* DOCUMENT EXCERPT:

"""

Conducting a Council Hearing

Shawn Smith
Strata Law

The Strata Property Act (“SPA”) allows owners and tenants to request a hearing before the strata council in certain situations:

1. To answer an allegation that they have breached a bylaw of the strata corporation – s.135(1)(e) SPA;

2. To make a request for an exemption from a rental restriction bylaw – s.144(2)(b) SPA;

3. To address council on a particular topic.  – s.34.1 SPA

4. Prior to proceeding with a Civil Resolution Tribunal (CRT) claim – s.189.1(2) SPA;

In all four cases the request for a hearing needs to be made in writing (email will suffice). In the case of a request for an exemption under s.144 it must set out the reason an exemption should be granted. In the case of a request under s.34.1 it must state the reason for the request (i.e. what will be discussed). In the case of a response under s.135, it should set out the reasons why the owner feels they are not in breach of the bylaws. (In The Owners, Strata Plan BCS 3625 v. Wiltsey et al, 2018 BCCRT 155 the CRT held that the proper time to present evidence in defence is when responding to the initial allegations).

The SPA also sets time lines within which hearings must be held. Both sections 34.1 and 144 require the hearing to be held within 4 weeks. Although s.135 does not specify a time frame, the four week provision of s.34.1 arguably applies. If a hearing is not held under s.144 the owner is automatically granted the right to rent their strata lot. Section 34.1 does not specify what happens when a hearing is not held in time. The absence of a provision similar to that found in section 144 would indicate that there are no automatic consequences. Rather the failure to hold a hearing (unless there is reasonable justification for not doing so) would likely be considered significantly unfair to the owner requesting the hearing and relief may be granted pursuant to s.164 of the SPA. In The Owners, Strata Plan NW2170 v. Broadbent 2017 BCCRT 114 the Civil ResolutionTribunal (“CRT”) dismissed fines that were imposed by a strata corporation without providing the owner an opportunity for a hearing.

"""

* PROBLEM TO WORK ON: According to the article on council hearings, what happens if a hearing requested under s.144 is not held?

* DATASET EXTRACT:
"""

Calculated properties

amorphous InGaZnO_x (In/Ga/Zn molar ratio 4/2/3), nearest metal to an H on metal at an O vacancy holding one H (charge +1); r²SCAN ΔSCF (remark: not checked against measurements; a learned potential made the glass; without the cell's charged background, about 0.2 eV higher per unit of positive charge; some sites include a lasting rearrangement of the glass); average Ga 2p binding energy shift for 7 sites occupied by Ga, with respect to the Ga average in the defect-free film: 0.30 eV; minimum Ga 2p core-level binding-energy shift over 7 Ga sites (relative to the Ga mean in the defect-free film): 0.17 eV; XPS binding-energy shift of Ga 2p from the gallium average in the defect-free film (highest value among 7 sites where the probed atom is Ga): 0.54 eV; average Zn 2p binding energy shift for 4 sites occupied by Zn, with respect to the Zn average in the defect-free film: 0.39 eV; minimum Zn 2p core-level binding-energy shift over 4 Zn sites (relative to the Zn mean in the defect-free film): 0.29 eV; XPS binding-energy shift of Zn 2p from the zinc average in the defect-free film (highest value among 4 sites where the probed atom is Zn): 0.48 eV
amorphous InGaZnO_x (In/Ga/Zn molar ratio 1/3/6), Ga atom (neighbours O at 1.78, 1.81, 1.87 and 1.92 Å; nearest metal Zn at 2.84 Å), defect-free, melt-quenched sample 2; r²SCAN ΔSCF (remark: not checked against measurements; a learned potential made the glass); Ga 2p core-level shift (CLS) from the mean Ga binding energy in the pristine film: 0.36 eV
amorphous InGaZnO_x (In/Ga/Zn molar ratio 1/2/1), Ga atom (neighbours O at 1.79, 1.80, 1.85 and 1.89 Å; nearest metal Ga at 2.90 Å; 2.4 Å from the defect) at interstitial H (charge +1; as a hydroxyl; nearest metals Ga at 2.4 Å, In at 2.6 Å, In at 2.7 Å, In at 2.9 Å and In at 3.0 Å); HSE06 ΔSCF on r²SCAN geometries (remark: not checked against measurements; a learned potential made the glass; without the cell's charged background, about 0.2 eV higher per unit of positive charge); Ga 2p core-level shift (CLS) from the mean Ga binding energy in the pristine film: 0.05 eV
amorphous InGaZnO4 of low density (4.75 g/cm³), Ga atom (with a share of the trapped electrons; neighbours O at 1.82, 1.88 and 1.90 Å; nearest metal Zn at 2.59 Å; 1.62 Å from the defect) at an O vacancy (charge 0; the missing O was bonded to 2 Ga and 1 Zn; nearest metals Zn at 1.3 Å, Ga at 1.6 Å, Ga at 1.7 Å, Ga at 3.5 Å and In at 3.8 Å); r²SCAN ΔSCF (remark: not checked against measurements; a learned potential made the glass); Ga 2p core-level shift (CLS) from the mean Ga binding energy in the pristine film: -0.32 eV
Si₃N₄ on the polar planes of GaN, Ga atom (bonded to 1 H at 1.61 Å and 3 N at 1.95 to 1.97 Å; 0.6 Å into the GaN from the interface at the Ga face (0001) of GaN) in a stack; PBEsol ΔSCF on HSE06 geometries (remark: atoms' shifts narrowly missed their lab check; one small model of the interface); Ga 2p binding energy shift relative to the average inside the GaN layer: -0.06 eV; initial-state Ga 2p binding-energy shift with respect to the average line position in the GaN interior: 0.03 eV; ΔBE(Ga 2p) from final-state screening (vs. GaN interior average): -0.09 eV
gallium nitride, point defect V_N, charge +1, atom: Ga with 3 N at 1.93 to 1.94 Å, 1.9 Å from the defect; r²SCAN ΔSCF (remark: such values missed their lab check, which had only other elements); Ga 2p core-level shift (CLS) referenced to the ideal bulk crystal: 0.62 eV; Ga 2p BE shift due to initial-state effects, relative to the perfect lattice: 0.98 eV; final-state contribution to the Ga 2p core-level shift relative to the perfect crystal: -0.36 eV
a-Ga-Zn-O (cation ratio Ga:Zn = 1:2), Ga atom (with a share of the trapped electrons; neighbours O at 1.82, 1.89 and 1.89 Å; nearest metal Ga at 2.52 Å; 1.57 Å from the defect) at an O vacancy (charge 0; the missing O was bonded to 2 Ga and 1 Zn; nearest metals Ga at 1.5 Å, Ga at 1.6 Å, Zn at 2.0 Å, Zn at 2.7 Å and Zn at 3.6 Å); r²SCAN ΔSCF (remark: not checked against measurements; a learned potential made the glass); Ga 2p core-level shift (CLS) from the mean Ga binding energy in the pristine film: -0.34 eV
amorphous In-Ga-Zn oxide (In:Ga:Zn = 2:1:2), Ga atom (neighbours O at 1.81, 1.82, 1.86 and 1.91 Å; nearest metal Ga at 3.20 Å), defect-free, quenched sample 1; r²SCAN ΔSCF (remark: not checked against measurements; a learned potential made the glass); Ga 2p core-level shift (CLS) from the mean Ga binding energy in the pristine film: 0.28 eV
amorphous InGaZnO_x (In/Ga/Zn molar ratio 3/2/1), Ga atom (neighbours O at 1.85, 1.85 and 1.89 Å; H at 1.60 Å; nearest metal Ga at 3.03 Å; 1.6 Å from the defect) at an O vacancy holding one H (charge +1; as H on metal; the missing O was bonded to 2 In, 1 Ga and 1 Zn; nearest metals Ga at 1.9 Å, Zn at 2.5 Å, In at 2.7 Å, In at 3.1 Å and In at 3.6 Å); r²SCAN ΔSCF (remark: not checked against measurements; a learned potential made the glass; without the cell's charged background, about 0.2 eV higher per unit of positive charge); Ga 2p core-level shift (CLS) from the mean Ga binding energy in the pristine film: -0.11 eV
β-gallium(III) oxide [C2/m, #12], In_Ga–Gaᵢ pair, charge +1, on the Ga site with 6 O at 1.94 to 2.07 Å, atom: Ga with 4 O at 1.86 to 2.13 Å and 1 Ga at 2.26 Å, part of the defect; r²SCAN ΔSCF (remark: such values missed their lab check, which had only other elements); Ga 2p XPS chemical shift vs. the mean of all gallium sites in the defect-free crystal: -0.30 eV; initial-state contribution to the Ga 2p core-level shift relative to the average over Ga sites in the perfect crystal: 0.34 eV; final-state relaxation contribution to the Ga 2p BE shift from the perfect-lattice Ga site average: -0.64 eV
amorphous InGaZnO_x (In/Ga/Zn molar ratio 3/1/1), Ga atom (neighbours O at 1.85, 1.87, 1.89, 2.05 and 2.06 Å; nearest metal Zn at 2.90 Å), defect-free, melt-quenched sample 3; HSE06 ΔSCF on r²SCAN geometries (remark: not checked against measurements; a learned potential made the glass); Ga 2p core-level shift (CLS) from the mean Ga binding energy in the pristine film: 0.06 eV
a-In-Ga-O (cation ratio In:Ga = 1:5), Ga atom (neighbours O at 1.88, 1.88 and 1.90 Å; H at 1.53 Å; nearest metal Ga at 2.93 Å; 1.53 Å from the defect) at interstitial H (charge -1; as H on metal; nearest metals Ga at 1.5 Å, Ga at 2.8 Å, Ga at 3.1 Å, Ga at 3.3 Å and In at 3.4 Å); r²SCAN ΔSCF (remark: not checked against measurements; a learned potential made the glass; usually not the lowest form at this charge; without the cell's charged background, about 0.2 eV higher per unit of positive charge); Ga 2p core-level shift (CLS) from the mean Ga binding energy in the pristine film: -0.64 eV
amorphous InGaZnO_x (In/Ga/Zn molar ratio 1/4/1), Ga atom (neighbours O at 1.85, 1.85, 1.89 and 1.89 Å; nearest metal Ga at 2.98 Å; 2.15 Å from the defect) at an O vacancy (charge +2; the missing O was bonded to 1 In and 2 Ga; nearest metals Ga at 1.7 Å, Ga at 2.1 Å, In at 2.8 Å, Zn at 3.0 Å and Ga at 3.4 Å); LAK ΔSCF on r²SCAN geometries (remark: not checked against measurements; a learned potential made the glass; without the cell's charged background, about 0.2 eV higher per unit of positive charge); Ga 2p core-level shift (CLS) from the mean Ga binding energy in the pristine film: 0.71 eV
amorphous In-Ga-Zn oxide (In:Ga:Zn = 2:2:1), Ga atom (with a share of the trapped electrons; neighbours O at 1.87, 1.89 and 1.94 Å; nearest metal In at 2.65 Å; 4.68 Å from the defect) at interstitial H (charge -1; as a hydroxyl; nearest metals Ga at 2.3 Å, In at 2.5 Å, In at 2.7 Å, In at 2.9 Å and Zn at 3.2 Å); HSE06 ΔSCF on r²SCAN geometries (remark: not checked against measurements; a learned potential made the glass; metals trap two of the electrons, and in HSE06 such forms are almost never as stable as charge +1; without the cell's charged background, about 0.2 eV higher per unit of positive charge); Ga 2p core-level shift (CLS) from the mean Ga binding energy in the pristine film: -0.42 eV
SiO2 on the polar faces of GaN, Ga atom (bonded to 1 H at 1.74 Å and 4 N at 1.97 to 2.08 Å; bonded to the added H; 1.2 Å into the GaN from the interface at the N face (000-1) of GaN) at interstitial H (charge -1; 2.0 Å into the GaN from the interface at the N face (000-1) of GaN) in a stack; PBEsol ΔSCF on HSE06 geometries (remark: atoms' shifts narrowly missed their lab check; one small model of the interface); Ga 2p CLS vs. the mean BE in the defect-free GaN interior: -0.44 eV; Ga 2p initial-state shift with respect to the average binding energy in the interior of the GaN without the defect: -0.53 eV; core-hole screening term in the gallium 2p photoemission shift from the mean line inside the GaN before the defect is introduced: 0.09 eV
a-Ga-Zn-O (cation ratio Ga:Zn = 1:1), metal with a share of the trapped electrons at an O vacancy holding one H (charge -1; with two electrons trapped on metals); HSE06 ΔSCF on r²SCAN geometries (remark: not checked against measurements; a learned potential made the glass; without the cell's charged background, about 0.2 eV higher per unit of positive charge; most sites are probably less stable than at charge +1); average Ga 2p binding energy shift for 8 sites occupied by Ga, with respect to the Ga average in the defect-free film: -0.69 eV; minimum Ga 2p core-level binding-energy shift over 8 Ga sites (relative to the Ga mean in the defect-free film): -1.20 eV; XPS binding-energy shift of Ga 2p from the gallium average in the defect-free film (highest value among 8 sites where the probed atom is Ga): -0.37 eV; average Zn 2p binding energy shift for 4 sites occupied by Zn, with respect to the Zn average in the defect-free film: -0.07 eV; minimum Zn 2p core-level binding-energy shift over 4 Zn sites (relative to the Zn mean in the defect-free film): -0.55 eV; XPS binding-energy shift of Zn 2p from the zinc average in the defect-free film (highest value among 4 sites where the probed atom is Zn): 0.29 eV
amorphous InGaZnO_x (In/Ga/Zn molar ratio 2/1/3), Ga atom (with a share of the trapped electrons; neighbours O at 1.89, 1.93 and 1.96 Å; nearest metal In at 2.83 Å; 1.55 Å from the defect) at an O vacancy (charge 0; the missing O was bonded to 1 In, 2 Ga and 1 Zn; nearest metals Ga at 1.5 Å, In at 1.9 Å, Zn at 2.0 Å, Ga at 2.4 Å and In at 3.2 Å); LAK ΔSCF on r²SCAN geometries (remark: not checked against measurements; a learned potential made the glass); Ga 2p core-level shift (CLS) from the mean Ga binding energy in the pristine film: -0.52 eV
amorphous InGaZnO_x (In/Ga/Zn molar ratio 2/1/1), Ga atom (neighbours O at 1.83, 1.86 and 1.95 Å; H at 1.57 Å; nearest metal In at 3.02 Å; 1.57 Å from the defect) at interstitial H (charge -1; as H on metal; nearest metals Ga at 1.6 Å, Zn at 2.4 Å, In at 2.7 Å, In at 3.3 Å and In at 3.3 Å); r²SCAN ΔSCF (remark: not checked against measurements; a learned potential made the glass; usually not the lowest form at this charge; without the cell's charged background, about 0.2 eV higher per unit of positive charge); Ga 2p core-level shift (CLS) from the mean Ga binding energy in the pristine film: -0.10 eV
a-Ga-Zn-O (cation ratio Ga:Zn = 5:1), Ga atom (neighbours O at 1.75, 1.78 and 1.82 Å; nearest metal Ga at 3.01 Å; 2.43 Å from the defect) at an O vacancy (charge +2; the missing O was bonded to 2 Ga and 2 Zn; nearest metals Ga at 2.2 Å, Ga at 2.4 Å, Zn at 2.5 Å, Zn at 2.7 Å and Ga at 3.0 Å); LAK ΔSCF on r²SCAN geometries (remark: not checked against measurements; a learned potential made the glass; includes a lasting rearrangement of the glass; without the cell's charged background, about 0.2 eV higher per unit of positive charge); Ga 2p core-level shift (CLS) from the mean Ga binding energy in the pristine film: 1.16 eV
amorphous InGaZnO_x (In/Ga/Zn molar ratio 1/3/2), random atom, defect-free; r²SCAN ΔSCF (remark: not checked against measurements; a learned potential made the glass); mean Ga 2p core-level binding-energy shift over 12 sites (relative to the Ga mean in the defect-free film): -0.01 eV; minimum ΔEB(Ga 2p) over 12 sites, referenced to the mean for Ga in the defect-free film: -0.54 eV; XPS binding-energy shift of Ga 2p from the gallium average in the defect-free film (highest value among 12 sites): 0.33 eV; 1σ spread of the Ga 2p core-level binding-energy shift over 12 sites: 0.22 eV; mean In 3d core-level binding-energy shift over 12 sites (relative to the In mean in the defect-free film): -0.18 eV; minimum ΔEB(In 3d) over 12 sites, referenced to the mean for In in the defect-free film: -0.51 eV
a-SiO₂ on a-InGaZnO₄ (model 2), Ga atom (bonded to 4 O at 1.80 to 1.89 Å; 6.4 Å into the amorphous InGaZnO4 from the interface) in a stack; HSE06 ΔSCF (remark: atoms' shifts narrowly missed their lab check; one small model of the interface); core-level shift (CLS) of Ga 2p from its mean binding energy at interior sites of the amorphous InGaZnO₄: -0.03 eV
a-In-Ga-O (cation ratio In:Ga = 1:1), Ga atom (neighbours O at 1.82, 1.82 and 1.97 Å; H at 1.54 Å; nearest metal Ga at 2.91 Å; 1.54 Å from the defect) at an O vacancy holding two H (charge 0; as two H on metals; the missing O was bonded to 1 In and 2 Ga; nearest metals Ga at 1.9 Å, Ga at 2.0 Å, In at 2.2 Å, In at 3.5 Å and Ga at 3.7 Å); LAK ΔSCF on r²SCAN geometries (remark: not checked against measurements; a learned potential made the glass); Ga 2p core-level shift (CLS) from the mean Ga binding energy in the pristine film: 0.03 eV
germanium, Ga_Ge–Hᵢ pair, at the measured lattice, charge 0, atom: Ga with 1 H at 1.72 Å and 3 Ge at 2.40 Å, part of the defect; r²SCAN ΔSCF (remark: such values missed their lab check, which had only other elements; one k-point can split like atoms by about 0.3 eV); Ga 2p binding energy minus that of gallium substituting for germanium in charge state -1: 0.73 eV; Ga 2p initial-state CLS vs. Ga_Ge (q = -1): 0.66 eV; final-state component of the Ga 2p CLS (vs. Ga_Ge with q = -1): 0.07 eV
a-In-Ga-O (cation ratio In:Ga = 3:1), Ga atom (neighbours O at 1.83, 1.87, 1.89, 1.89 and 2.21 Å; nearest metal In at 2.82 Å), defect-free, melt-quenched sample 4; LAK ΔSCF on r²SCAN geometries (remark: not checked against measurements; a learned potential made the glass); Ga 2p core-level shift (CLS) from the mean Ga binding energy in the pristine film: 0.05 eV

"""

* RESPONSE: The owner is automatically granted the right to rent their strata lot.